ACTIVITY :: According to the text on the Company's covenants with the Underwriters, in which city must copies of the Prospectus be furnished without charge?

6. Covenants of the Company. In further consideration of
the agreements of the Underwriters contained in this Agreement, the Company
covenants with each Underwriter as follows:
(a) To furnish to you in New York City,
without charge, as soon as available and during the period mentioned in
Section 6(c), as many copies of the Prospectus, any documents incorporated
by reference therein and any supplements and amendments thereto as you may
reasonably request.
(b) Before amending or supplementing the
Prospectus, to furnish to you a copy of each such proposed amendment or
supplement and not to use any such proposed amendment or supplement to
which you reasonably object.
(c) If, during such period after the first
date of the public offering of the Securities as in the opinion of counsel
for the Underwriters the Prospectus is required by law to be delivered in
connection with sales by an Underwriter, any event shall occur as a result
of which it is necessary to amend or supplement the Prospectus in order to
make the statements therein, in the light of the circumstances when the
Prospectus is delivered to a purchaser, not misleading, or if it is
necessary to amend or supplement the Prospectus to comply with law,
forthwith to prepare and furnish, at its own expense, to the Underwriters,
either amendments or supplements to the Prospectus so that the statements
in the Prospectus as so amended or supplemented will not, in the light of
the circumstances when the Prospectus is delivered to a purchaser, be
misleading or so that the Prospectus, as amended or supplemented, will
comply with law and to cause such amendments or supplements to be filed
promptly.

DATA FOR REVIEW ::
* Rh, (111)-oriented film, around 9 angstroms thick, outermost rhodium swapped out for cobalt: PBE (remark: doubtful) density of states within about 0.2 eV of the Fermi level 1.505 states/eV per atom
* MnSb, (10-10) film, about 10 Å thick: PBEsol density of states within about 0.2 eV of the Fermi level 0.680 states/eV per atom, spin polarisation near the Fermi level 2.62 %, largest spin moment on one atom 3.076 μB
* MnOF in Pnma, freestanding sheet, layer number N = 1: rev-vdW-DF2 density of states within about 0.2 eV of the Fermi level 0.242 states/eV per atom, spin polarisation near the Fermi level 100 %, largest spin moment on one atom 3.697 μB
* AuCu2Al in Pmmm: vdW-DF2 (remark: doubtful: it relaxed to a cell whose proportions differ from the given one's by over 8%) density of states within about 0.2 eV of the Fermi level 0.318 states/eV per atom, mean Fermi velocity 9.656 10⁵ m/s, shear modulus (Hill average) 20.81 GPa, Young's modulus (Hill average) 58.32 GPa, Poisson's ratio (Hill average) 0.401, longitudinal speed of sound in a polycrystal 3.674 km/s
* NbMo5, (100)-oriented film, ≈8-Å-thick layer, film plane {111} in the underlying cubic frame, outermost Mo exchanged for Re: LDA (remark: doubtful: the average over energy may be far from the value at the Fermi level itself, and can even change the other way) density of states within about 0.2 eV of the Fermi level 0.821 states/eV per atom
* Mn (110) in Fm-3m, 5.0 Å thick film: WC (remark: doubtful) density of states within about 0.2 eV of the Fermi level 2.037 states/eV per atom
* InBi in P4/nmm, (001) surface, 19.5 Å film: PBE (remark: doubtful) density of states within about 0.2 eV of the Fermi level 0.288 states/eV per atom
* ordered Sn0.5Ge0.5 (100) in Fmmm, 5.5 Å thick film: PBE (remark: doubtful) density of states within about 0.2 eV of the Fermi level 0.446 states/eV per atom
* Au3In in Pmmn, (001) surface, 10.3 Å film: PBE density of states within about 0.2 eV of the Fermi level 0.340 states/eV per atom
* ZrMoSe2Te2 in Pm, sheet, 2 layers: LDA density of states within about 0.2 eV of the Fermi level 0.553 states/eV per atom
* CoCuSn2 (11-20) in P-3m1, 4.0 Å thick film: PBEsol density of states within about 0.2 eV of the Fermi level 0.885 states/eV per atom, spin polarisation near the Fermi level -46.86 %, largest spin moment on one atom 0.521 μB
* MnFe3 (010) in C2/m, 6.0 Å thick film: LDA (remark: doubtful) density of states within about 0.2 eV of the Fermi level 1.756 states/eV per atom
* L10 PtZn: PBE density of states within about 0.2 eV of the Fermi level 0.226 states/eV per atom, mean Fermi velocity 11.34 10⁵ m/s
* BaMg2Tl in Fm-3m: PBEsol (remark: doubtful) density of states within about 0.2 eV of the Fermi level 0.379 states/eV per atom
* Ti2Mo3 (100) in C2/m, 12.7 Å thick film: LDA density of states within about 0.2 eV of the Fermi level 1.172 states/eV per atom
* ordered Ta0.5Nb0.5N (11-20) in P-6m2, 5.9 Å thick film: PBEsol density of states within about 0.2 eV of the Fermi level 0.615 states/eV per atom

Computed values

Formula & Symmetry & Case & measured & Functional & Remark & Result \\
\hline
inverse Heusler Mn$_2$CoSi & F$\bar{4}$3m, No. 216 & - & - & r²SCAN & doubtful & θ$_D$ from the mean sound velocity 589.3 K \\
L10 FeAu & - & - & - & EAM (force field) & - & mean atomic volume 14.2 A^3/atom \\
Sr2Cu2CdO2Se2 & I4/mmm & - & - & GGA-PBEsol & - & density 6.276 g/cm3; ⟨d$_{NN}$⟩ 2.420 Å; cell length a 4.261 Å; unit-cell parameter c 17.62 Å; mean distance between the cadmium site and the 4 closest atoms 2.131 Å \\
MgMoF$_6$ & P$\bar{3}$1c, No. 163 & under biaxial strain of -1.6% in the (0001) plane & - & HSE06 & - & ε$_⊥$ (normal to the (0001) plane) 0.653 % \\
Ir$_8$Ni$_3$ & C2/m, No. 12 & - & - & GGA-PBEsol & - & average DOS within approximately ±0.4 eV of the Fermi level 1.183 states/eV per atom \\
ordered KLiSe$_{0.5}$Te$_{0.5}$ & P4mm, No. 99 & - & - & HSE06 & - & mean atomic volume 27.2 A^3/atom \\
Hg$_2$PbSiAs$_4$ & I$\bar{4}$2m, No. 121 & - & - & PET-OMat-S (machine-learned potential) & - & B$_0$ 50 GPa \\
CrIr$_4$ & I4/m, No. 87 & - & - & GGA-PBEsol & - & average DOS within approximately ±0.2 eV of the Fermi level 0.934 states/eV per atom \\
FePtSe$_4$ & P2$_1$/c, No. 14 & at the lattice parameters of FeNiSe$_4$ & - & GGA-PBEsol & - & B$_0$ 187 GPa \\
TiNiAl & P6$_3$/mmc, No. 194 & - & - & PET-OMat-S (machine-learned potential) & - & mean atomic volume 13.9 A^3/atom \\
ZnInF6 & R-3 & +2.4% uniaxial strain along [0001] & - & MGGAC & - & theoretical energy band gap 0.00 eV \\
La2FeTiSe6 & Fm-3m, #225 & - & - & GGA-PBEsol & - & E$_{form}$ -1.11 eV atom⁻¹ \\
Zr$_2$Co$_2$Sn & P4/mbm, No. 127 & - & - & GGA-PBEsol & - & mean atomic volume 16.4 A^3/atom \\
Sr$_2$ScTaO$_6$ & P4/mmm, No. 123 & - & - & r²SCAN & doubtful & electron band mass 0.46 m₀ \\
Sc4O & Cmce & +3.6% shear strain between [001] and [010] & - & r²SCAN & - & average DOS within approximately ±0.2 eV of the Fermi level 1.565 states/eV per atom; strain energy 2.759 meV/atom; shear stress σ$_s$ 1.331 GPa \\
HfSiC$_2$ & Pmm2, No. 25 & - & - & r2SCAN+rVV10 & doubtful & average v$_F$ 6.126 10⁵ m/s \\
KMgBi & P4/nmm, No. 129 & - & - & PET-OMAD-S+D3(BJ) (machine-learned potential) & without LO-TO splitting & highest Γ-point phonon frequency 256 cm^-1 \\
RuCo$_3$Al$_4$ & P4/mmm, No. 123 & - & - & MACE-MPA-0 (machine-learned potential) & - & E$_{form}$ -0.62 eV atom⁻¹ \\
NaCaIrH6 & P4/nmm & +1.6% biaxial strain in the (001) plane & - & mBJ & - & theoretical energy band gap 4.08 eV \\
ferroelectric LiNbO3 & R3c & +6.75% shear strain between [0001] and [11-20] & unstrained LiNbO3 (R3c): smallest direct gap = 4.12 eV (optical absorption) & r²SCAN & - & theoretical lowest direct band-gap energy E$_{dir}$ 3.951 eV \\
W$_5$Al$_2$C$_3$ & R$\bar{3}$m, No. 166 & - & - & GGA-PBEsol & - & average DOS within approximately ±0.2 eV of the Fermi level 0.656 states/eV per atom \\
CH$_3$F$_2$NOS & P$\bar{1}$, No. 2 & under biaxial strain of -1% in the (100) plane & - & rVV10 & - & mean atomic volume 11.0 A^3/atom \\
TiTaSTe$_3$ & P3m1, No. 156 & - & - & HSE06 & - & theoretical energy band gap 0.00 eV \\
GaScO$_3$ & R3m, No. 160 & - & - & GGA-PBEsol & - & density 4.670 g/cm3; ⟨d$_{NN}$⟩ 2.025 Å; cell length a 3.300 Å; unit-cell parameter c 18.40 Å; mean distance between the scandium site and the 5 closest atoms 2.000 Å \\
Ti$_3$AuIn$_2$ & P4/mmm, No. 123 & (001) in-plane biaxial strain of +3%, no out-of-plane cell relaxation & - & rSCAN & - & average DOS within approximately ±0.2 eV of the Fermi level 0.910 states/eV per atom \\
Fe$_5$Ir & Amm2, No. 38 & shear strain of +0.75% between the [100] and [001] directions & - & optB86b-vdW & - & average DOS within approximately ±0.2 eV of the Fermi level 1.262 states/eV per atom \\
CoCuO$_4$ & Cmmm, No. 65 & - & - & revTPSS & doubtful: it includes the strain energy of another functional's geometry & E$_{form}$ -0.44 eV atom⁻¹ \\
Mg$_2$BeZn$_2$Te$_5$ & I$\bar{4}$m2, No. 119 & - & - & GGA-PBEsol & - & direction-averaged hole mass m$_h$ (harmonic mean) 0.316 m₀ \\
ordered Ti$_{0.8}$Zr$_{0.2}$S$_2$ & P$\bar{3}$m1, No. 164 & - & - & r2SCAN+D3(BJ) & - & E$_{form}$ -1.61 eV atom⁻¹ \\
MoCo$_7$ & P$\bar{6}$m2, No. 187 & - & - & HSEsol & - & theoretical energy band gap 0.00 eV \\
Hf7P3 & P63mc & - & - & r²SCAN & - & average DOS within approximately ±0.4 eV of the Fermi level 0.741 states/eV per atom \\
FeSbO4 & I41md & - & - & r2SCAN+rVV10 & - & total magnetic moment per atom 0.00 μB per atom \\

First-principles data

Compound & Space group & System & Functional & Result \\
\hline
SnZn2GeO6 & R3 & Li dopant on a Zn site (3-fold site), 25% Li & DFT-LDA & net magnetic moment of the simulation cell (spin only) 0.997 Bohr magnetons; max. atomic spin moment ms 0.090 Bohr magnetons \\
wolframite InTaO4 & P2/c & (001) surface, 10.3 Å film & r2SCAN meta-GGA & EA 3.7 eV \\
Co3Ir & Cmmm & - & r2SCAN meta-GGA & mean density of states in a window of roughly ±0.4 eV centred on EF 0.958 states/eV per atom; degree of spin polarisation around EF -52.45 %; max. atomic spin moment ms 2.052 Bohr magnetons \\
Cu3Al2 & C2/m & (001) surface, 5.2 Å film & DFT-LDA & mean density of states in a window of roughly ±0.2 eV centred on EF 0.339 states/eV per atom \\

PBEsol predicts that MgPt$_{2}$Zn$_{2}$Ga$_{2}$ (R$\bar{3}$m) has a density of states within about 0.2 eV of the Fermi level of 0.233 states/eV per atom, a shear modulus (Hill average) of 39.50 GPa, a Young's modulus (Hill average) of 107.3 GPa, an elastic constant C11 of 227.0 GPa, an elastic constant C12 of 144.1 GPa and an elastic constant C13 of 53.84 GPa.
AM05 predicts that AlSc$_{3}$Ru$_{2}$ (P4/mmm) (on the lattice of MgSc3Ru2) has a density of states within about 0.2 eV of the Fermi level of 0.533 states/eV per atom.
r²SCAN gives HfZrAg$_{2}$ (P4mm) a density of states within about 0.2 eV of the Fermi level of 0.529 states/eV per atom, a mean Fermi velocity of 4.725 10⁵ m/s, a Drude plasma energy (mean over directions) of 4.385 eV, a Drude plasma energy (in the basal plane) of 4.566 eV, a Drude plasma energy (along c) of 3.998 eV and a resistivity times mean free path, ρλ (mean over directions) of 13.73 10⁻¹⁶ Ω m².
PBEsol gives Ag$_{2}$CdPbSe$_{2}$Te$_{2}$ (Fmm2) a density of states within about 0.2 eV of the Fermi level of 0.341 states/eV per atom.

DFT results

Mo2AlRh (P4/mmm) by RPA@r²SCAN -> formation energy -0.2 eV/atom
Pt4S5Se3 (Pm, #6) by vdW-DF-C09 (remark: doubtful: it includes the strain energy of another functional's geometry) -> formation energy -0.5 eV/atom
WHgN2 (P6_3/mmc, #194) by LAK (remark: doubtful: it includes the strain energy of another functional's geometry) -> formation energy 0.2 eV/atom
Nb5TaZr2Se12 (P1, #1) by vdW-DF-C09 (remark: doubtful: it includes the strain energy of another functional's geometry) -> formation energy -0.9 eV/atom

Computed values

cubic In4Mo3Pd25 (Fm-3m) was studied in r2SCAN (remark: the magnetic order is undecided), where its net moment equals 0.09 μB/atom.
Within r2SCAN, tetragonal Mg14O15Zn (I4/m) is found to have a net moment of 0.00 μB/atom.
Within r2SCAN+rVV10, rhombohedral Cd2Sc3Te8Y (R-3m) is found to have a net moment of 0.00 μB/atom.
Within r2SCAN+rVV10, trigonal InNa2Pt2 (P-3m1) is found to have a net moment of 0.00 μB/atom.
3C-SiC [F-43m], Ta on C's site, charge +1, Ta relaxed off the site, no free-carrier scattering, 1e20 defects/cm³ | PBEsol (partly with r2SCAN force constants) + T-matrix and Boltzmann transport (remark: the same calculation in r2SCAN missed its lab check on dopants that give free carriers; the defect's scattering is probably a little low; from a small supercell, whose images affect the defect strongly) | average phonon-defect scattering rate at 2 THz: 7.1 ns⁻¹ | average phonon-defect scattering rate at 3 THz: 350 ns⁻¹ | average phonon-defect scattering rate at 4 THz: 290 ns⁻¹ | average phonon-defect scattering rate at 6 THz: 120 ns⁻¹ | average phonon-defect scattering rate at 8 THz: 210 ns⁻¹ | average phonon-defect scattering rate at 12 THz: 180 ns⁻¹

EXERCISE SOLUTION :: New York City